I won't lie to you, these theory sections (even interspersed with tales of boozing and philandering with women) were dull and difficult — and probably even duller if you've never read DFW's first novel or his collection Girl With Curious Hair, which is anchored by his nearly impenetrable novella, Westward The Course of Empire Take Its Way. Indeed, the first part of the bio — as many chronological bios are — was the least interesting. But I did love this idea, about DFW's first days at Amherst: "There was a moment in many of his fellow students' lives when they realized Wallace was not just smart but stunningly smart, as smart as anyone they had ever met."
After rehab, though, DFW "converted" to an advocate for "single-entendre" writing. As he stalked the poet and memoirist Mary Karr, he produced the novel for which he'll be forever known,. This is the most fascinating section of the bio, to me. Max discusses the aftermath of getting clean, his trouble with women, writing, and then cutting and editing Infinite Jest while teaching at Illinois State.
The last third of the bio discusses DFW's new fame — and his discomfort with it. Even though DFW claimed to have never heard of Nirvana until after Cobain committed suicide (a dubious claim, DFW's friends say), Max argues that there are some parallels between Nirvana, and other music of the early '90s, and Infinite Jest. ("The chorus of "Smells Like Teen Spirit" paralleled Wallace's portrait of a generation addicted to media with its assertion that everyone was 'stupid and contagious...Here we are now, entertain us.'")

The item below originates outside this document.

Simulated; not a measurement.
{"material": "amorphous Ta₅₈Zr₄₂ oxide", "nominal_atomic_percent": {"O": 69.6, "Ta": 17.63, "Zr": 12.77}, "how_its_cells_were_made": "The learned potential PET-MAD-S 1.6 cooled 6 melts of about 102 atoms (starting temperature 4000 to 4500 K) at 89 to 98 K/ps, with its pressure corrected to DFT's, to 45% of their starting temperature, and then to 300 K in a few ps. VASP, in r²SCAN+rVV10 without spin, then relaxed each glass's atoms and volume at 0 K. Springs kept the hot anions from pairing. So fast a quench leaves more disorder than a real glass has, and the composition may really crystallise or unmix.", "cell": "Number 4 of 6. One cell's values scatter about the glass's.", "atoms_in_the_cell": {"O": 71, "Ta": 18, "Zr": 13}, "structure": {"method": "A learned potential's quench, last relaxed in r²SCAN+rVV10 by our DFT code.", "cubic_cell_side_angstrom": 11.043, "positions_angstrom": {"O": [[3.87, 5.21, 1.25], [7.84, 10.45, 6.17], [4.42, 9.09, 11.0], [9.8, 10.06, 9.9], [1.93, 7.91, 5.92], [10.7, 1.33, 10.48], [8.92, 9.16, 4.12], [5.13, 10.46, 6.2], [0.07, 6.13, 0.3], [1.28, 9.23, 9.38], [3.91, 1.43, 2.4], [3.43, 8.02, 3.87], [2.61, 2.33, 4.3], [7.81, 2.34, 2.86], [0.07, 3.85, 9.8], [6.03, 10.33, 2.86], [2.31, 7.74, 0.65], [2.23, 3.02, 8.94], [8.38, 8.21, 7.67], [11.01, 6.82, 8.13], [4.79, 2.37, 9.59], [1.47, 4.12, 1.64], [7.52, 5.86, 1.09], [5.46, 3.47, 2.52], [4.61, 4.81, 8.57], [6.63, 5.41, 3.57], [5.63, 1.72, 4.6], [7.2, 8.84, 0.37], [7.24, 5.7, 7.19], [2.41, 4.39, 6.54], [0.64, 5.55, 4.93], [9.34, 2.13, 8.17], [0.69, 10.0, 1.23], [9.43, 0.35, 2.21], [8.61, 4.54, 9.35], [10.41, 4.54, 7.18], [6.62, 10.17, 9.17], [8.86, 7.09, 9.91], [3.15, 10.05, 2.34], [9.52, 8.55, 1.46], [4.37, 0.07, 9.06], [0.57, 8.54, 3.34], [4.24, 6.71, 6.02], [0.05, 1.5, 6.09], [5.84, 4.43, 0.06], [9.23, 6.92, 5.62], [8.5, 4.38, 5.27], [7.67, 1.94, 10.35], [5.37, 4.11, 5.93], [5.85, 0.38, 0.53], [5.6, 7.42, 8.45], [3.83, 1.94, 6.94], [7.9, 2.03, 5.61], [9.75, 3.21, 0.91], [3.33, 8.96, 7.65], [0.25, 10.98, 4.03], [3.57, 4.66, 4.11], [6.5, 1.42, 7.83], [0.84, 1.69, 2.01], [10.25, 3.26, 3.96], [3.24, 2.83, 0.42], [2.44, 5.12, 10.23], [0.06, 9.44, 6.81], [9.67, 5.99, 2.81], [5.43, 7.41, 1.94], [1.95, 6.43, 2.75], [2.56, 10.55, 5.07], [2.38, 6.54, 8.22], [2.04, 0.75, 10.31], [1.81, 0.33, 7.6], [6.32, 8.2, 5.5]], "Ta": [[4.22, 4.11, 10.35], [6.48, 0.73, 6.14], [1.81, 5.88, 0.85], [3.0, 1.32, 8.59], [8.05, 8.58, 5.78], [1.39, 8.08, 7.79], [9.89, 5.5, 4.53], [5.89, 5.49, 1.85], [5.41, 5.91, 7.31], [2.18, 8.44, 2.4], [10.13, 9.71, 2.81], [0.5, 10.56, 10.5], [3.61, 3.3, 5.67], [9.8, 2.23, 2.47], [9.3, 2.9, 9.85], [6.15, 1.02, 9.74], [0.85, 10.86, 5.95], [5.7, 9.18, 1.34]], "Zr": [[9.64, 2.8, 6.3], [1.24, 4.87, 8.3], [4.74, 9.12, 9.08], [3.31, 3.42, 2.46], [8.26, 8.98, 9.58], [9.29, 6.69, 0.88], [1.18, 2.66, 0.04], [9.04, 6.09, 8.05], [6.82, 3.57, 4.42], [2.49, 6.27, 4.76], [4.01, 8.87, 5.68], [5.92, 1.25, 2.41], [2.18, 0.56, 3.18]]}}, "density": {"method": "The volume that VASP's r²SCAN+rVV10 gave after the learned potential's quench.", "known_error": "It was 4% from the measured density (root mean square) in 45 oxide glasses and dense films.", "g_per_cm3": 6.88}, "thermal_conductivity": {"method": "Calculated by the harmonic theory of Allen and Feldman, in r²SCAN+rVV10 without spin, by our plane-wave PAW DFT code. That relaxed the cell's atoms again at its volume, to 0.003 eV/Å, and found its force constants by perturbation theory, at 500 eV and Γ. They were interpolated to 4×4×4 wavevectors, with the long-ranged forces of the Born charges. A mode's diffusivity sums its couplings to the others by the heat flux, and we gave that sum's delta function a Gaussian's standard deviation of 1.1 meV, which is four spacings of the lower half of the modes. The modes have Bose–Einstein statistics, and the structure is frozen at every temperature. Anharmonicity, the long free paths of sound waves, any electrons' heat and a film's interfaces are left out.", "known_error": "It usually reads low, and it failed its check on films. For about 55 bulk oxide glasses at room temperature, it gave a median 0.8 of the measured value, and 0.65 to 1.1 for eight in ten. About a quarter of those were measured as diffusivities, which we multiplied by our own heat capacities. For 19 oxide and nitride films the median was 0.8 too, but that range was 0.5 to 1.6, and it predicted the changes between one laboratory's films no better than assuming none. In–Zn and In–Ga–Zn oxides read 0.45 to 0.75, and no oxide of Hf or Zr could be checked. Other temperatures are nearly unchecked, and the cold values can be much lower still, as Si₃N₄'s was at 100 K.", "cautions": ["Some of these results are doubtful; see the notes after them."], "at_300_k_w_per_m_k": 0.849, "along_x_y_and_z_at_300_k_w_per_m_k": [0.811, 0.898, 0.839], "by_temperature_w_per_m_k": {"100 K": 0.442, "150 K": 0.601, "200 K": 0.712, "250 K": 0.792, "300 K": 0.849, "400 K": 0.923, "500 K": 0.966, "600 K": 0.992}, "notes_on_the_results": {"cautions": ["In this cell, some interpolated modes away from Γ are imaginary, and are left out."]}}, "dielectric_response": {"method": "Perturbation theory in r²SCAN+rVV10 by our DFT code, on a shifted 2×2×2 mesh, with the ions' part from the harmonic modes at Γ. One soft mode can dominate that part in a cell.", "known_error": "These weren't themselves checked against measurements. In 356 oxide cells both constants were a median 2% above those of a method in VASP, whose static constant erred by about 25% against measured oxides. That one was 1.6 to 1.8 times too high for five of nine films with much La or Zr, and only 0.4 to 0.6 of the four highest measured constants, those of Nb₂O₅, SrTa₂O₆, LaLuO₃ and a bismuth borate.", "electronic_dielectric_constant": 4.49, "static_dielectric_constant": 21.8, "mean_born_charges_e": {"O": -2.54, "Ta": 6.08, "Zr": 5.46}}, "run_times": ["r²SCAN+rVV10 relaxation, perturbation theory with a field and Allen–Feldman sums in our DFT code (102 atoms): 629 s on 16 vCPUs (AMD EPYC)."]}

For the rest of his life, DFW wrestled with his fiction. He published two more volumes of short stories (Brief Interviews With Hideous Men and Oblivion) and some fantastic non-fiction. His 2006 essay on Roger Federer in The New York Times Magazine is, in my view, the standard by which all other sports journalism should be judged. But it was his next "Long Thing" that he could never quite get right. He wasn't a perfectionist, but his inability to "figure out" what exactly The Pale King should be was his undoing. He decided to try new meds in 2007, but his anxiety increased and depression worsened, and on the night of Sept. 12, 2008, he hung himself. Max: "This was not an ending anyone would have wanted for him, but was the one he had chosen."